Last week I gave a workshop on the expat family to the parents of the British School of Bucharest. Part of the programme included the coaching game I learned to use with the certification of Coaching by Values. I am very happy with the success it has had.
I practice Linguistic Empathy and I expect you to do the same. Please bear with me if my English is not perfect.
I’ve always liked to talk about values with my coaching clients. In my online courses to build a portable career, the session on values always comes first. This is because I know – for having worked and listened to dozens of expats over the years – that nothing can be built if there is no harmony with one’s values.
“Values make you emotional,” said the talented trainer Paola Valeri during the first day of the certification. It is true, and I saw it again using the game during the workshop I mentioned above.
Playing with values means first of all getting closer to yourself. In a relaxed and fun way (because the little lion that represents the values on the game cards always makes you smile), you find yourself delicately reflecting on fundamentally important issues. And you do it by relating to a group of people, and in a protected and supervised environment (by me).
When reflection on oneself is accomplished through play, it becomes much easier to understand what moves others. The others can be, depending on the reason why the game is used, members of a different culture, parents and teachers of a new school, a social group to which you belong, or even your own family. There are no limits to the application of the game on values because talking about values is always beneficial. It reconnects us with things we usually do automatically; it helps us clarify our feelings; it helps us understand why sometimes – despite everything points in a different direction – we persist in choosing a certain path.

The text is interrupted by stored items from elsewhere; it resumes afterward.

DFT results

DFT-PBEsol predicts that VMnCS (space group P3m1) ((0001)-plane biaxial strain: +2.4%, cell clamped out of plane) has a net magnetization of 0.51 μB/atom.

First-principles data

Q: What does HISS give for alpha-stannous sulfide (remark: without LO-TO splitting)?
A: The highest optical phonon frequency at Γ is 311 1/cm.

Q: What does WC give for the Mn-Co-Ga compound Mn2CoGa (space group F-43m) (+1.6% (111) biaxial strain)?
A: The electronic DOS in a window of about ±0.2 eV centered on the Fermi energy is 1.230 states/eV per atom, the average Fermi velocity is 1.924 10⁵ m/s, the spin polarisation in the vicinity of the Fermi level is -38.85 % and the maximum local spin moment is 3.013 Bohr magnetons.

Q: What does LDA give for Mg3Cd3Se2Te4 (space group P3m1)?
A: The reciprocal of the direction-averaged inverse hole effective mass is 0.267 m_e.

Task: estimate the vdW-DF-C09 result for N4S5 (space group P2_1) (remark: doubtful).
Answer: reciprocal of the direction-averaged inverse hole effective mass 2.158 m_e

Q: What does HSE06 give for the Ta-Ru-Fe-Zn compound TaRuFeZn (space group F-43m) (remark: doubtful)?
A: The ΔEf is -0.07 eV/atom.

Task: estimate the PBEsol result for lanthanum gold antimonide (La2AuSb) (space group P4/mmm).
Answer: second-order elastic constant C13 53.37 GPa, second-order elastic constant C33 108.8 GPa, second-order elastic constant C44 26.74 GPa, direction-averaged Drude plasma frequency 3.497 eV, basal-plane Drude plasma energy ħω_p 3.510 eV and intraband plasma frequency ωp (E ∥ c) 3.472 eV

Q: What does r2SCANh give for rubidium cadmium oxide (Rb2CdO2) (space group Ibam)?
A: The theoretical E_gap is 2.56 eV.

Q: What does HSE06 give for B1 cadmium monoxide (-0.8% [001] uniaxial strain) (remark: without LO-TO splitting)?
A: The highest optical phonon frequency at Γ is 271 1/cm.
Measurements on unstrained CdO (rocksalt, Fm-3m) find a highest zone-centre phonon of 262 cm⁻¹ (infrared measurements).

Q: What does LAK give for InAl5P6 (space group P3m1)?
A: The theoretical E_gap is 2.04 eV.

Q: What does PET-MAD-S 1.6+D3(BJ) (machine-learned potential) give for ZrSn3S7Se (space group P3m1)?
A: The softest optical mode frequency at q = 0 (negative if unstable) is 19.28 1/cm.

Task: estimate the GFN1-xTB (tight binding) result for cubic diamond (carbon) (+1.2% [111] uniaxial strain).
Answer: strain-induced change in total energy 3.173 meV atom⁻¹ and tension-positive uniaxial stress 15.12 GPa

Task: estimate the HSE06 result for CsAlSeS (space group Ama2) (-0.5% [001] uniaxial strain).
Answer: theoretical smallest direct gap 3.989 eV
BaPt2As (space group I-42d) by MS-B86bl (remark: doubtful: it includes the strain energy of another functional's geometry) → enthalpy of formation -0.8 eV per atom
HfTa2Se6 (space group C2/m), sheet, 1 layer by r2SCAN+D3(BJ) → enthalpy of formation -1.0 eV per atom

It also helps us, however, and above all, to understand the reality around us. To understand why we position ourselves in a specific way towards the environment around us. Talking about values is a super effective way of interpreting anything that is important to us: a new country, the behavior of colleagues, our uneasiness in an unusual situation, or the mood of our daughters upon returning from school.
It is also the moment when we stop and reflect on our choices, on the degree of satisfaction we experience in all spheres of our life, and on the relationship with our host country. We can do it by getting deeply involved or staying on the surface, but playing with the little lions always leads to some nice discoveries.